Saluting Spain’s David Villa
David Villa’s number was up. Over on the touchline, the board showed a seven. Villa glanced across at it, surprised and saddened, then walked slowly toward the edge of the pitch with his head down, embraced Juan Mata, sat on the bench and began to cry. So, this is the end.
In the buildup to Spain’s final game, the focus had been on how it brought a cycle to a close. The end was symbolised above all in the absence of Xavi Hernandez. But Xavi simply sat there in silence and at the full-time whistle headed straight down the tunnel. Afterward, he did not speak. Instead, the lasting image from Spain’s World Cup, the image that brought this generation to a close, ended up being Villa. His goal and his tears. The country’s greatest striker bid farewell.

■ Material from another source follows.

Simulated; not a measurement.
{"material": "amorphous SiO₂/largely crystalline HfO₂ with an oxide layer of 75% Be and 25% Sc", "family": "dipole layers between amorphous silica and largely crystalline hafnia", "design": {"dopant": "Sc", "codopant": "Be", "share": 75}, "added_cations_1e14_per_cm2": {"Be": 5.44, "Sc": 1.81}, "method": "Learned potentials made this structure. NEP89 quenched the two films, and PET-MAD relaxed them, and then, with every mass set to 25 u, melted the middle of the stack at 5000 K, held it at 3200 K for 4.5 ps, cooled it to 1400 K in 9 ps and then to 100 K, and relaxed it. r²SCAN at 500 eV (PAW, Γ point, dipole correction) then relaxed it for up to 12 steps, towards 0.12 eV/Å. Atoms tagged 0 stayed where the potentials put them, and those tagged 2 moved as one body. The undoped stacks' and crystalline oxides' values were calculated beforehand in the DFT code, with the same PAW files. A threshold shift is the vacuum step of a blank, which is the same stack with a layer of HfO₂, less this stack's.", "check_against_measurements": "This method missed its check: for six elements, differences between mean shifts were 0.32 V off, where 0.25 was allowed and predicting no change gives 0.44. That supports a large change's direction, and not its size. The other quantities are unchecked. No measured shift was compared for Be. Measured with Sc alone, in other stacks: −0.05 V for a whole film of its oxide, with fixed charge taken out (Adachi et al., ECS Transactions 11(4), 157, 2007).", "limits": "There is no silicon channel, gate metal or fixed charge, and the layer was put at the interface by hand. The potentials have no explicit long-range electrostatics. PET-MAD's energies favour large dipoles more than r²SCAN's do, so it probably exaggerates differences between layers. The slab's free faces can set its gap. The melt's height is fixed by an assumed volume for each oxide, which the added thickness mostly repeats.", "note": "This is one small glass. Its step scatters from glass to glass by 0.6 to 1.2 V, depending on the layer, so only the mean of many is a prediction. A state's shares are as the DFT code divides it among the atoms, and another division would give other shares.", "zero_of_the_shifts": "The blank only adds HfO₂ to HfO₂, which should shift nothing, yet its vacuum step lies 0.26 ± 0.05 V from that of the stack with no layer, for an unknown cause. So the zero of these shifts is unsure by about that much, and those from the blank were mostly more negative than the measured ones.", "threshold_shift_of_all_cells_V": {"mean": 0.051, "standard_error": 0.065, "cells": 128, "mean_from_the_stack_with_no_layer": 0.316}, "r2SCAN": {"vacuum_step_hafnia_less_silica_eV": -1.178, "slab_gap_eV": 4.45, "highest_filled_state_shares": {"O": 0.95, "Si": 0.0, "Hf": 0.05, "Be": 0.0, "Sc": 0.0}, "lowest_empty_state_shares": {"O": 0.39, "Si": 0.01, "Hf": 0.6, "Be": 0.0, "Sc": 0.01}, "threshold_shift_V": -0.366, "largest_force_left_eV_per_angstrom": 0.093, "dopants": {"Be": {"effective_coordination_number": 3.5, "oxygen_bond_angstrom": 1.612, "share_of_its_oxygens_on_Si": 0.53, "share_of_its_oxygens_on_Hf": 0.65}, "Sc": {"effective_coordination_number": 4.07, "oxygen_bond_angstrom": 2.017, "share_of_its_oxygens_on_Si": 0.67, "share_of_its_oxygens_on_Hf": 0.22}}, "Si_O_Si_bridges": 39, "oxygens_on_one_Si": 18, "O_O_bonds": 0}, "structure_from_the_learned_potentials": {"cell_angstrom": [10.5, 10.5, 28.0], "elements": "O Si Si Si O O O Si O O O O O O O Si O O Si Si O O Si O O Si O O Si O Si O Si O Si O O O Si O O O O O Si Si O O O Si O O O O Si O O Si O O O O O Si O Si O Si Si Si O O O O O Hf O Hf O O Hf Hf Hf Hf Hf O O O Hf O O O O Hf O Hf O O O O O O O O O O O O O Hf O Hf Hf O Hf Hf O O O O Hf Hf O O O Hf O O Hf O Hf Hf Hf O O O Hf O O O O Hf O O O O Be O O O O O Be O Sc O Be Be Be Sc Be", "tags": "11101010011010101100010010001110100001111110111101101010100001010011101011112111111121212122222122121222122212212221111121112221112222112212212111111111111111111", "positions_angstrom": [[1.726, 4.95, 12.492], [6.291, 9.638, 10.5], [3.267, 5.421, 12.053], [6.634, 8.382, 7.612], [9.879, 3.92, 12.421], [3.826, 2.789, 8.927], [9.361, 9.084, 13.626], [9.465, 2.589, 8.38], [0.504, 2.255, 7.916], [5.724, 5.726, 15.268], [9.751, 8.114, 11.117], [0.215, 10.23, 7.874], [7.167, 0.484, 10.711], [9.564, 5.928, 6.193], [0.759, 1.573, 12.399], [0.152, 10.073, 6.238], [1.139, 3.379, 10.559], [7.766, 4.311, 11.125], [8.408, 1.641, 5.943], [4.251, 2.934, 7.388], [5.741, 6.997, 7.614], [4.763, 7.742, 13.297], [5.97, 5.375, 7.535], [7.142, 5.053, 6.472], [6.045, 6.194, 11.487], [5.689, 0.572, 6.206], [8.088, 7.968, 7.069], [10.138, 7.206, 8.503], [0.432, 1.924, 10.879], [3.854, 4.306, 11.075], [7.001, 5.469, 10.347], [8.391, 1.663, 7.578], [4.126, 2.816, 10.539], [6.766, 9.087, 9.055], [2.854, 0.858, 6.251], [1.548, 0.157, 5.579], [4.211, 0.313, 5.536], [1.239, 0.754, 10.074], [9.623, 6.952, 10.005], [7.801, 2.272, 12.649], [5.727, 2.594, 10.758], [3.462, 10.138, 13.204], [3.416, 1.743, 11.586], [4.683, 4.481, 7.088], [10.294, 8.156, 12.67], [6.22, 7.449, 12.537], [6.794, 8.659, 11.681], [9.508, 2.15, 9.995], [3.076, 2.492, 6.326], [8.445, 1.271, 17.012], [0.022, 5.724, 10.532], [6.43, 4.784, 8.971], [8.055, 6.585, 9.859], [9.149, 4.119, 7.984], [8.282, 3.848, 12.582], [2.651, 0.53, 7.861], [3.212, 6.803, 11.288], [9.586, 7.378, 6.97], [9.504, 0.503, 5.545], [8.792, 3.213, 5.545], [6.974, 1.133, 5.355], [5.688, 1.04, 12.856], [6.045, 9.573, 6.7], [6.652, 1.652, 11.678], [5.433, 1.809, 7.242], [8.686, 4.574, 6.49], [10.141, 6.641, 13.328], [10.208, 6.032, 14.835], [0.507, 4.552, 11.474], [1.196, 0.878, 8.495], [0.187, 4.517, 14.953], [10.424, 8.464, 6.073], [4.931, 3.073, 18.855], [4.539, 0.714, 15.56], [1.543, 2.68, 19.034], [8.353, 6.718, 17.505], [10.168, 1.342, 20.83], [3.037, 0.328, 17.849], [5.197, 7.848, 18.901], [8.425, 2.649, 19.088], [6.297, 1.318, 14.869], [10.267, 3.491, 18.436], [10.152, 9.306, 18.491], [6.486, 9.385, 18.599], [6.668, 5.121, 22.219], [9.824, 2.09, 17.048], [4.919, 9.073, 22.583], [9.055, 5.045, 18.17], [4.92, 7.705, 21.113], [8.68, 6.319, 15.501], [3.164, 3.87, 20.633], [6.668, 6.589, 20.824], [10.171, 3.87, 20.636], [10.168, 5.119, 22.221], [3.166, 1.341, 20.828], [8.088, 8.852, 15.079], [4.915, 3.824, 22.583], [1.421, 9.07, 22.585], [6.751, 8.084, 16.862], [10.167, 6.589, 20.828], [4.981, 0.063, 18.425], [1.42, 3.823, 22.595], [1.417, 1.012, 22.645], [8.418, 1.016, 22.644], [3.861, 7.345, 15.692], [8.414, 6.268, 22.642], [6.675, 3.868, 20.636], [4.919, 1.014, 22.637], [6.616, 5.489, 17.774], [4.918, 2.455, 21.112], [6.675, 9.118, 20.63], [4.167, 9.34, 14.888], [1.417, 7.704, 21.11], [1.417, 6.266, 22.642], [8.419, 7.706, 21.111], [1.929, 6.699, 17.293], [8.18, 0.46, 15.576], [7.087, 2.232, 16.886], [8.309, 0.069, 18.158], [1.253, 4.887, 17.801], [10.168, 10.366, 22.216], [5.131, 6.716, 17.205], [1.015, 7.73, 18.693], [1.153, 10.499, 18.437], [3.17, 6.59, 20.828], [6.67, 10.37, 22.215], [10.17, 9.119, 20.629], [3.399, 4.516, 16.079], [6.793, 3.618, 18.479], [8.397, 7.991, 19.051], [1.417, 2.457, 21.119], [8.42, 2.459, 21.117], [3.167, 10.366, 22.214], [8.423, 3.824, 22.594], [2.888, 9.47, 16.491], [9.369, 8.519, 16.733], [3.167, 5.118, 22.22], [6.672, 1.34, 20.825], [0.828, 6.861, 15.689], [4.92, 6.266, 22.645], [8.421, 9.073, 22.586], [3.062, 3.791, 18.18], [3.167, 9.118, 20.628], [7.228, 7.244, 13.783], [6.213, 9.652, 14.743], [2.647, 2.345, 14.212], [4.327, 0.487, 12.145], [3.8, 5.332, 13.615], [4.699, 9.898, 10.869], [3.05, 2.126, 16.962], [7.662, 4.562, 13.829], [1.331, 8.576, 12.596], [2.236, 1.715, 12.837], [5.169, 2.973, 15.03], [2.076, 4.186, 14.544], [3.613, 5.872, 18.188], [7.255, 5.822, 14.57], [4.504, 6.521, 14.423], [4.788, 4.416, 15.246], [3.077, 8.656, 11.811], [3.732, 2.115, 15.414]]}, "structure_after_r2SCAN": {"cell_angstrom": [10.5, 10.5, 28.0], "elements": "O Si Si Si O O O Si O O O O O O O Si O O Si Si O O Si O O Si O O Si O Si O Si O Si O O O Si O O O O O Si Si O O O Si O O O O Si O O Si O O O O O Si O Si O Si Si Si O O O O O Hf O Hf O O Hf Hf Hf Hf Hf O O O Hf O O O O Hf O Hf O O O O O O O O O O O O O Hf O Hf Hf O Hf Hf O O O O Hf Hf O O O Hf O O Hf O Hf Hf Hf O O O Hf O O O O Hf O O O O Be O O O O O Be O Sc O Be Be Be Sc Be", "tags": "11101010011010101100010010001110100001111110111101101010100001010011101011112111111121212122222122121222122212212221111121112221112222112212212111111111111111111", "positions_angstrom": [[1.779, 5.039, 12.4], [6.32, 9.756, 10.439], [3.307, 5.542, 11.948], [6.634, 8.382, 7.612], [9.932, 3.933, 12.382], [3.826, 2.789, 8.927], [9.47, 9.248, 13.44], [9.465, 2.589, 8.38], [0.504, 2.255, 7.916], [5.822, 5.911, 15.104], [9.763, 8.204, 10.998], [0.215, 10.23, 7.874], [7.202, 0.609, 10.608], [9.564, 5.928, 6.193], [0.802, 1.617, 12.389], [0.152, 10.073, 6.238], [1.17, 3.407, 10.52], [7.796, 4.371, 11.118], [8.408, 1.641, 5.943], [4.251, 2.934, 7.388], [5.741, 6.997, 7.614], [4.837, 7.895, 13.192], [5.97, 5.375, 7.535], [7.142, 5.053, 6.472], [6.072, 6.283, 11.441], [5.689, 0.572, 6.206], [8.088, 7.968, 7.069], [10.138, 7.206, 8.503], [0.464, 1.955, 10.872], [3.887, 4.416, 10.983], [7.009, 5.504, 10.326], [8.391, 1.663, 7.578], [4.145, 2.906, 10.513], [6.766, 9.087, 9.055], [2.854, 0.858, 6.251], [1.548, 0.157, 5.579], [4.211, 0.313, 5.536], [1.249, 0.763, 10.072], [9.614, 6.974, 9.984], [7.774, 2.362, 12.662], [5.754, 2.72, 10.714], [3.474, 10.264, 13.099], [3.435, 1.842, 11.54], [4.683, 4.481, 7.088], [10.367, 8.277, 12.516], [6.288, 7.569, 12.447], [6.839, 8.8, 11.618], [9.527, 2.18, 10.001], [3.076, 2.492, 6.326], [8.661, 1.53, 16.743], [0.01, 5.753, 10.515], [6.43, 4.784, 8.971], [8.052, 6.615, 9.821], [9.149, 4.119, 7.984], [8.34, 3.922, 12.566], [2.651, 0.53, 7.861], [3.265, 6.916, 11.171], [9.586, 7.378, 6.97], [9.504, 0.503, 5.545], [8.792, 3.213, 5.545], [6.974, 1.133, 5.355], [5.704, 1.113, 12.736], [6.045, 9.573, 6.7], [6.676, 1.754, 11.597], [5.433, 1.809, 7.242], [8.686, 4.574, 6.49], [10.224, 6.763, 13.163], [10.33, 6.203, 14.683], [0.545, 4.586, 11.429], [1.196, 0.878, 8.495], [0.258, 4.678, 14.846], [10.424, 8.464, 6.073], [5.17, 3.339, 18.63], [4.667, 0.897, 15.372], [1.748, 2.954, 18.804], [8.568, 6.968, 17.325], [10.411, 1.645, 20.58], [3.281, 0.55, 17.734], [5.422, 8.142, 18.682], [8.66, 2.911, 18.834], [6.441, 1.519, 14.69], [10.496, 3.754, 18.162], [10.398, 9.571, 18.242], [6.749, 9.663, 18.361], [6.911, 5.424, 21.968], [10.034, 2.358, 16.762], [5.162, 9.376, 22.333], [9.264, 5.306, 17.988], [5.162, 8.008, 20.862], [8.824, 6.534, 15.345], [3.407, 4.173, 20.382], [6.911, 6.892, 20.574], [10.414, 4.173, 20.385], [10.41, 5.422, 21.971], [3.409, 1.644, 20.577], [8.233, 9.067, 14.92], [5.158, 4.126, 22.333], [1.664, 9.372, 22.334], [6.968, 8.315, 16.656], [10.41, 6.892, 20.578], [5.266, 0.357, 18.227], [1.663, 4.126, 22.345], [1.66, 1.315, 22.395], [8.661, 1.319, 22.394], [3.956, 7.509, 15.563], [8.657, 6.57, 22.392], [6.918, 4.171, 20.385], [5.162, 1.317, 22.387], [6.828, 5.743, 17.571], [5.161, 2.758, 20.861], [6.918, 9.421, 20.379], [4.302, 9.528, 14.75], [1.66, 8.007, 20.86], [1.66, 6.569, 22.392], [8.662, 8.009, 20.86], [2.174, 6.96, 17.028], [8.351, 0.678, 15.343], [7.295, 2.48, 16.639], [8.551, 0.342, 17.905], [1.473, 5.144, 17.554], [10.411, 10.669, 21.965], [5.341, 6.965, 17.038], [1.247, 8.002, 18.427], [1.377, 10.789, 18.262], [3.413, 6.893, 20.578], [6.913, 10.672, 21.964], [10.413, 9.422, 20.378], [3.543, 4.696, 15.907], [7.026, 3.87, 18.235], [8.631, 8.293, 18.82], [1.66, 2.76, 20.869], [8.663, 2.762, 20.867], [3.41, 10.669, 21.964], [8.666, 4.127, 22.344], [3.127, 9.624, 16.439], [9.591, 8.745, 16.503], [3.41, 5.421, 21.969], [6.914, 1.643, 20.574], [1.012, 7.028, 15.448], [5.163, 6.569, 22.395], [8.664, 9.376, 22.335], [3.279, 4.042, 17.982], [3.41, 9.421, 20.377], [7.338, 7.382, 13.65], [6.346, 9.834, 14.605], [2.729, 2.486, 14.129], [4.347, 0.599, 12.053], [3.862, 5.498, 13.496], [4.727, 10.026, 10.773], [3.274, 2.325, 16.819], [7.781, 4.68, 13.81], [1.399, 8.685, 12.41], [2.284, 1.773, 12.814], [5.288, 3.152, 14.827], [2.157, 4.33, 14.457], [3.833, 6.112, 17.988], [7.365, 5.992, 14.452], [4.569, 6.685, 14.303], [4.906, 4.591, 15.064], [3.148, 8.774, 11.671], [3.874, 2.286, 15.265]]}, "run_times": ["melt and quench of 2 cells with the learned potential PET-MAD, 64 runs (161 atoms): 1,920 to 4,810 s each on 4 vCPUs (AMD EPYC, Intel Xeon).", "r²SCAN relaxation, 128 runs (161 atoms): 111 to 1,269 s each on 16 vCPUs (AMD EPYC, Intel Xeon).", "HSE06 single point, 4 runs (161 atoms): 605 to 812 s each on 16 vCPUs (AMD EPYC, Intel Xeon)."]}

Villa left the way he came in: scoring. When he scored with a clever backheel, he kissed his shirt four times, and after he was taken off, the tears flowed on the bench. His goal Monday was his 59th in 97 games for Spain, more than anyone else, and his ninth in 11 World Cup games — another record. This was the 37th stadium he had scored in, in the same city where Spain had scored their first World Cup goal 64 years earlier.
"He should be very proud," Mata said. "He has marked a generation, and there will not be another player like him." Top scorer at Euro 2008 and top scorer in South Africa in 2010, Villa scored his goals across 43 different matches: His contribution was constant, not coincidental; his statistics not exaggerated by occasional gluts against weak opposition.